More recently, as you know, we have also had the abuse of Minister Unison Whiteman. Cde. Whiteman, two Saturdays ago, was going off to attend a conference in Spain. And when he got to Barbados, the Comrade tells us he was surrounded by about 20 of these roughnecks, 20 of these mongoose gang elements, 20 of these people under direct instructions from Tom Adams. They made him line up and go through the immigration section, then they brought him to the customs section, and in violation of all International Law and International Customs, they then proceeded to search his suitcase although the comrade was protesting that this was not a right that they had. But after they threatened to cut the suitcase open the comrade in fact allowed them to search. They then grabbed his personal security comrade, Comrade Hagley, and dragged him into a room to put a search on him also.

In other words you can see now the extent to which these people are willing to use roughneck and mongoose gang tactics in order to try to get their way with Grenada. You must observe, sisters and brothers that Comrade Whiteman was only passing through Barbados for a few hours. In fact he got there just before two o'clock and he was leaving there just after seven o'clock, Just for a few hours passing through their airport and yet that was the kind of treatment that he had to be subjected to.

We have to be very, very clear about what all of this means comrades, because one of the things too that Cde. Whiteman pointed out is that some of those 20 people were leaving him every few minutes and going to make or receive phone calls and when they came back they would say, "'the prime Minister said "so and so, or "the Prime Minister was asking, "so and so.

(How to complete this task)
According to the text above on Unison Whiteman, in which country was the conference that he was traveling to attend?

(Data extract)
r2SCAN meta-GGA run on ErPtP (P-6m2, No. 187) finished: mean atomic volume = 19 Å^3/atom
r2SCAN+rVV10 run on Pd2AuGa (I4/mmm) finished: mean atomic volume = 15 Å^3/atom
r2SCAN+rVV10 run on Sr4Bi2S (I4/mmm, No. 139) finished: mean atomic volume = 37 Å^3/atom
r2SCAN meta-GGA run on Sn7Ge16RuO48 (P1, No. 1) finished: mean atomic volume = 13 Å^3/atom
r2SCAN meta-GGA run on Na3Ca2BiO6 (Fddd, No. 70) finished: mean atomic volume = 13 Å^3/atom; vs measured: volume 13.41 Å³/atom (294 K, diffraction)
DFT-LDA run on Hf5NiSn3 (P63/mcm) finished: mean atomic volume = 19 Å^3/atom
HSE06 hybrid DFT run on Li23TlNb8O32 (Cm) finished: mean atomic volume = 10 Å^3/atom
r2SCAN meta-GGA run on PdZn4 (I4/m) finished: mean atomic volume = 14 Å^3/atom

DFT results

Crystal & Space group & Theory & Electronic density of states near the Fermi level (within about 0.2 eV) [states/eV per atom] & Spin polarization ratio near the Fermi energy [%] & Maximum spin magnetic moment on a single atom [Bohr magnetons] \\
\hline
Co2 Cu3 Ni2 & Imm2 & HSE06 & 0.329 & -32.31 & 2.235 \\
## RbKLiP (P63mc)
rVV10 results
remark: doubtful: it relaxed to a cell whose proportions differ from the given one's by over 8%
volume: 30.3 Å³ per atom

## Ti2GaSb3 (P-4m2)
OFR2 results
volume: 19.9 Å³ per atom

## ordered MgInBr2.5Cl0.5 (I4/mmm)
DFT (PBEsol) results
volume: 27.7 Å³ per atom

## Bi2Ca2Sr2S (I4/mmm)
rev-vdW-DF2 results
volume: 34.0 Å³ per atom

## RhCoTa (C2/m), -1.5% biaxial strain parallel to (001)
DFT (PBEsol) results
volume: 13.4 Å³ per atom

## ordered HgSn0.5Si0.5As2 (I-4), +1% biaxial strain parallel to (001)
PET-MAD-S 1.6 (machine-learned potential) results
volume: 26.5 Å³ per atom

## La2CaNi2 (Cmmm)
MACE-MPA-0 (machine-learned potential) results
volume: 26.6 Å³ per atom

## PbSrP (P4/nmm), pressure: 3 GPa
HSE06 hybrid DFT results
volume: 28.2 Å³ per atom

## rock-salt sodium hydride
DFT-LDA results
volume: 12.9 Å³ per atom
measured: volume 14.53 Å³/atom (diffraction)

## ZrHf2C2N (I4mm)
PET-OMAD-S (machine-learned potential) results
volume: 12.1 Å³ per atom

## AISe (P3m1)
DFT (PBEsol) results
volume: 27.6 Å³ per atom
measured: AgInSe2 (I-42d): volume 27.00 Å³/atom (diffraction)

## LaAgMo2O8 (I-4)
DFT (PBEsol) results
volume: 13.6 Å³ per atom

## YZrIr2Al (I-4m2), +1.2% uniaxial strain along [001]
PET-OMat-S (machine-learned potential) results
volume: 20.1 Å³ per atom

## PbN3Cl (P2_1/m), under uniaxial strain of +0.8% in the [001] direction
r2SCAN meta-GGA results
volume: 17.2 Å³ per atom

## ZnNa2SiS2Se2 (Fmm2)
r2SCAN meta-GGA results
volume: 24.2 Å³ per atom

## Zn2CdTeSe2 (Cm)
Stillinger-Weber (force field) results
volume: 26.2 Å³ per atom

## yttrium disilicide (I4/mmm)
r2SCAN meta-GGA results
volume: 22.0 Å³ per atom
measured: YSi2 (P6/mmm): volume 17.71 Å³/atom (diffraction)

## AlCuPt2 (Pmmm)
DFT-LDA results
volume: 13.3 Å³ per atom

## PdAu2Sn4 (R-3m), +3% uniaxial strain along [0001]
DFT (PBEsol) results
volume: 22.8 Å³ per atom

## Rb4Li2BiSb (Amm2)
HSE06 hybrid DFT results
volume: 40.6 Å³ per atom

## BeLiP (R-3m)
r2SCAN+D3(BJ) results
volume: 13.1 Å³ per atom
measured: BeLiP (P4/nmm): volume 13.15 Å³/atom (diffraction)

## 4H-Ag (P63/mmc), -2.4% uniaxial strain along [11-20]
EAM (force field) results
volume: 17.0 Å³ per atom
measured: unstrained Ag (P63/mmc): volume 18.04 Å³/atom (diffraction)

## SnGe8Pb3 (Pmm2)
DFT-LDA results
volume: 26.4 Å³ per atom

## Pd3Pt3Ag2 (P2/m)
HSEsol results
volume: 15.0 Å³ per atom

## Ag3Ni2Rh (P4/mmm)
DFT-LDA results
volume: 13.6 Å³ per atom

## ZnAgLiBr4 (I-4)
r2SCAN meta-GGA results
volume: 28.5 Å³ per atom

## PtNiLa2Si2 (Pc)
r2SCAN+rVV10 results
volume: 21.1 Å³ per atom

## Rb2PdF6 (P-3m1)
HSE06 hybrid DFT results
volume: 16.9 Å³ per atom
measured: Rb2PdF6 (Fm-3m): volume 17.48 Å³/atom (diffraction)

## YSm3O4Br4 (I4mm)
SevenNet-0 (machine-learned potential) results
remark: doubtful: it relaxed to a cell whose proportions differ from the given one's by over 8%
volume: 24.0 Å³ per atom

## Bi2SrO6 (P-31m), pressure: 12 GPa
MACE-MPA-0 (machine-learned potential) results
volume: 14.6 Å³ per atom
measured: Bi2SrO6 (P-31m) at ambient pressure: volume 15.77 Å³/atom (diffraction)

## ordered AlP0.2Sb0.8 (R3m), pressure: 4.5 GPa
r2SCAN meta-GGA results
volume: 25.9 Å³ per atom

## ordered BaSn0.5Ge0.5O3 (P2_1)
HSE06 hybrid DFT results
volume: 17.8 Å³ per atom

(Written answer)
The conference was in Spain.